I thought this was really good. You have a knack for descriptions and dialogue, and the story flowed naturally from one scene to the next. I also really like your sentence structure. It has a stream of consciousness type feel to it.

I'd work on the beginning some more as it feels disjointed and out of place. I like the way it starts, but it then goes into a conversation about how they're missing school, which neither seems to worry about very much and so it makes me wonder why they're even discussing school. I think it could be easily fixed though by just removing the fourth, fifth, and sixth paragraphs.

After that, the story flows along very well. I like how you discuss the drug dealing, and the dialogue is great. You get a strong sense of both of the characters. I really enjoyed reading this.

Thank you! I will do! :)

User avatar
Lycando
Review

Alirght Pande, I'm here to review, but no worries I'm not the tear apart your story and put you down type.
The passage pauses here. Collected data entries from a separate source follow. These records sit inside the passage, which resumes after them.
DFT results

A neutral Pt vacancy defect (v_Pt) in AgAl3NiPt (space group P3m1, #156) (24 atoms per supercell, pure elements as reference) was studied in DFT (PBEsol), where its E_form equals 1.35 eV.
At the DFT (PBEsol) level, hexagonal perovskite RbNiCl3 ((0001) biaxial strain, ε = -1%) shows a lowest optical phonon frequency at Γ (imaginary shown as negative) of 43.36 1/cm.
According to PET-OMAD-S (machine-learned potential), orthorhombic HfSi (Cmmm) has a formation energy from the elements of -0.53 eV per atom. In experiments on HfSi (Pnma), the formation enthalpy is -142 kJ/mol, or -0.737 eV/atom (298 K).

Sn3Ge2S2Se8 (P-3m1), bismuth atom occupying a sulfur lattice site, substituted fraction x = 1/6
functional: rVV10
lattice constant a: 3.929 Å
lattice constant c: 27.92 Å
mean distance from the doped site to its 3 nearest neighbours: 3.094 Å
change in volume per atom: 0.420 %

Mg2Nb2O7 (C2/m), (110) face, t_film = 5.2 Å
functional: DFT-LDA
electron affinity: 4.10 eV

In3PSb2 (P3m1), neutral indium antisite on the phosphorus site (site 1 of 2), supercell size: 36 atoms
functional: r2SCAN meta-GGA
mean outward shift of the defect site's first shell of neighbours: 0.151 Å
largest shift of a host atom: 0.253 Å

Ir4Pt2Al3Co3 (I4/mmm)
functional: PET-OMat-S (machine-learned potential)
bulk modulus: 213 GPa

In3GaAl3N7 (Cm)
functional: optPBE-vdW
remark: doubtful
hole mass (harmonic mean over directions): 0.870 m_e

SrMgPd4Sn2 (R-3m), (11-20) face, t_film = 6.8 Å
functional: r²SCAN+D3(BJ)-ATM
remark: doubtful
density of states within about 0.2 eV of the Fermi level: 0.413 states/eV per atom

avogadrite (KBF4), (100) face, t_film = 13.0 Å
functional: HSE06 hybrid DFT
mean distance to the nearest neighbour: 1.616 Å
distance between the film's outermost nuclei: 11.94 Å
shortest distance between two atoms: 1.384 Å

AgInSn3 (C2/m)
functional: HISS
density of states within about 0.2 eV of the Fermi level: 0.397 states/eV per atom

teepleite (Na2H4BO4Cl), selenium atom occupying a chlorine lattice site, substituted fraction x = 1/4
functional: r2SCAN meta-GGA
computed widest gap near the Fermi level: 4.654 eV
computed gap between filled and empty levels: 0.000 eV

GaAl4PAs4 (Cm)
functional: rSCAN
computed band gap: 1.75 eV

Zr4ZnSb (P4/mcc)
functional: SG4
remark: doubtful: it includes the strain energy of another functional's geometry
formation energy: -0.41 eV per atom

NbOBr2, Sb substituting for Nb in a sheet, 1 in 8
functional: HISS+SOC
computed widest gap near the Fermi level: 1.549 eV
computed gap between filled and empty levels: 1.549 eV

{"formula": "triclinic MgGaIrO5", "sg": "P-1", "xc": "DFT (r2SCAN)", "magnetic moment per atom [Bohr magnetons per atom]": 0.00}
{"formula": "triclinic SrAlS2", "sg": "P-1", "xc": "the learned potential PET-MAD, at its own relaxed structure and not DFT's", "MLIP-relaxed volume [A^3/atom]": 26.92, "MLFF-predicted E_form after MLFF relaxation [eV/atom]": -1.675, "ΔE_MLIP vs. competing phases (all phases MLIP-relaxed) [meV/atom]": 148}
{"formula": "monoclinic Pd5Te", "sg": "C2/m", "xc": "anisotropic Eliashberg theory in r2SCAN", "anisotropic Eliashberg Tc (r2SCAN) [K]": 0.0, "observed": "Pd5Te (phase not stated): superconducting temperature 0.4 K"}
{"formula": "Fe3O4", "sg": "Cc", "case": "transition: Néel", "xc": "HSE06 fit to orders, Monte Carlo", "Néel temperature from HSE06 energy mapping [K]": 501}
{"formula": "tetragonal ordered Sr0.5Ca0.5Cl2F8", "sg": "P422", "xc": "r2SCAN+rVV10", "bulk modulus K [GPa]": 18}
{"formula": "trigonal CoPtSn2", "sg": "P-3m1", "xc": "DFT (PBEsol)", "volume per atom [A^3/atom]": 18.1}
{"formula": "trigonal V10Si6B", "sg": "P-31m", "xc": "DFT (r2SCAN)", "volume per atom [A^3/atom]": 12.4}
{"formula": "cubic CoZn2", "sg": "Fm-3m", "case": "treated as non-magnetic", "xc": "DFT (r2SCAN)", "volume per atom [A^3/atom]": 14.4}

elemental sulfur (S) [C2/c, No. 15], external pressure of 2 GPa by rev-vdW-DF2 → V/N 22.3 Å3/atom; vs experiment: S (Fddd) at ambient pressure: volume 25.76 Å³/atom (298 K, diffraction)
BaMgF2 [R-3m, No. 166] by PET-MAD-S 1.6 (machine-learned potential) → V/N 23.7 Å3/atom
Ti2PSb [P6_3/mmc, No. 194], uniaxial strain ∥ [11-20]: -1% by PET-OMat-S (machine-learned potential) → V/N 18.0 Å3/atom
Ni2PdSn2 [P3m1, No. 156], (0001) biaxial strain, ε = +1% by GGA-PBEsol → V/N 16.3 Å3/atom
Sr4Sn3Si [Pmm2], +3% uniaxial strain along [001] by DFT-LDA → V/N 31.5 Å3/atom
Ru7Pt [Fmm2, No. 42], uniaxial strain ∥ [010]: +2% by PET-MAD-S 1.6 (machine-learned potential) → V/N 13.9 Å3/atom
SiN2 [Pa-3, No. 205], (001) biaxial strain, ε = -1.2% by SCAN+rVV10 → V/N 7.1 Å3/atom
ZrCuAl [P-62m, No. 189] by HSE → V/N 16.6 Å3/atom
TiCo2Al2 [R3m, No. 160] by EAM (force field) (remark: doubtful: it relaxed to a cell whose proportions differ from the given one's by over 8%) → V/N 14.6 Å3/atom
HfRu3C [Pm-3m, No. 221], (110) biaxial strain, ε = -1.6% by SevenNet-l3i5 (machine-learned potential) → V/N 13.5 Å3/atom
La3BiSe2 [P-3m1, No. 164] by r²SCAN → V/N 31.1 Å3/atom
LaPdAl [C2/m] by GGA-PBEsol → V/N 22.4 Å3/atom
C2N2Te3 [Pnma, No. 62], external pressure of 2 GPa by rVV10 → V/N 23.1 Å3/atom
Sr3SnHf2O9 [P4/mmm, No. 123], external pressure of 1.5 GPa by GGA-PBEsol → V/N 13.5 Å3/atom
Ba2TlNbO6 [R-3, No. 148], uniaxial strain ∥ [0001]: -0.8% by r²SCAN → V/N 14.9 Å3/atom
AlAsSSe3 [P1, No. 1], uniaxial strain ∥ [010]: -0.8% by PET-MAD-S 1.6 (machine-learned potential) → V/N 26.8 Å3/atom
RbVBr3 [P6_3/mmc, No. 194], uniaxial strain ∥ [1-100]: -1.5% by MACE-MPA-0 (machine-learned potential) → V/N 32.5 Å3/atom; vs experiment: unstrained RbVBr3 (P63/mmc): volume 29.85 Å³/atom (diffraction)
ZrHfSnSe6 [P3m1, No. 156] by rev-vdW-DF2 → V/N 25.5 Å3/atom
Rh2Cu3Pt3 [C222] by r2SCAN+SOC → V/N 13.6 Å3/atom
C3H3BrO2 [Cmc21], at 3 GPa by r2SCAN+D3(BJ) → V/N 10.2 Å3/atom; vs experiment: C3H3BrO2 (Cmc21) at ambient pressure: volume 12.60 Å³/atom (291 K, diffraction)
Ag2CaGe [Fm-3m, No. 225] by HSEsol → V/N 19.3 Å3/atom
WMo6 [C2/m, No. 12], (001) biaxial strain, ε = -0.8% by PET-OMat-S (machine-learned potential) → V/N 15.7 Å3/atom
CsCl-type MnPd, (111) biaxial strain, ε = -2% by HSE (remark: not the ground state) → V/N 15.2 Å3/atom; vs experiment: unstrained MnPd (Pm-3m): volume 15.63 Å³/atom (diffraction)
A15 V3Pt [Pm-3n], -2% biaxial strain in the (001) plane by GGA-PBEsol → V/N 13.1 Å3/atom; vs experiment: unstrained V3Pt (Pm-3n): volume 13.95 Å³/atom (diffraction)
SmFe2C2 [I4/mmm, No. 139], (100) biaxial strain, ε = -1.5% by GGA-PBEsol → V/N 11.3 Å3/atom
Sc4PtNi2Ga [R-3m, No. 166] by GGA-PBEsol → V/N 16.6 Å3/atom
AuO [P21/c] by GGA-PBEsol → V/N 14.5 Å3/atom
Sr4MgS5 [I4/mmm] by GGA-PBEsol → V/N 25.1 Å3/atom
MgAl2Se4 [P-42m], P-42m order by HSE → V/N 25.3 Å3/atom
hafnium dioxide (HfO2) [P4_2/nmc, No. 137] by GGA-PBEsol → V/N 11.0 Å3/atom; vs experiment: HfO2 (P21/c): volume 11.53 Å³/atom (diffraction)
Mo16AgAu [C2/m, No. 12], uniaxial strain ∥ [100]: -1.6% by EAM (force field) → V/N 15.8 Å3/atom
c-boron nitride, (111) biaxial strain, ε = +1% by GGA-PBEsol → V/N 6.0 Å3/atom; vs experiment: unstrained BN (F-43m): volume 5.91 Å³/atom (diffraction)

In fact I really enjoyed this, the story itself is interesting. The plot is there, the setting, and the conflict. It flows fairly smoothly from one point to the other and it doesn't have any awkward pauses here and there.

First thing off, how did Max look like? You didn't really talk about it. If you character was supposedly younger than Max, Max would be taller and broader than him right? Describe that, and describe how your character felt when he was with Max.

Second off, the school seems to be a very interesting school indeed. It's like a school where there are inmates even. Is it sort of a place for rehabilitation? Do elaborate on that. I would like to read more about the school and your character's life in it, apart from the fact that he cursed at his teacher. What was his life like there that he hated it so?

I find the main focus of this chapter to be the drug dealing part and Max's conversation with the character. I like that they both have this sort of friendship that isn't really close but has that special bond. I also like how Max seems to treat your character as a little sibling, seeing as he shows care for him somehow.

I would like to see development on the characters part. Your character is shown as the rebel type of teen that doesn't really care about anything else and just wants to survive. Max on the other hand is the older one who is already making money, but acts like a thug.

Talk about the clothing too, it shows the kind of character and condition of their lives. Tattered on dirty clothing? Shorts or jeans? Details like these paints the characters with their own picture.

I'm enjoying this, and I want to see more. Hope my review helped somehow!

Thank you. :) I'll consider adding some more description, but I don't want to overdo it too much. Cheers for the advice. ;)



That there's some good in this world, Mr Frodo - and it's worth fighting for.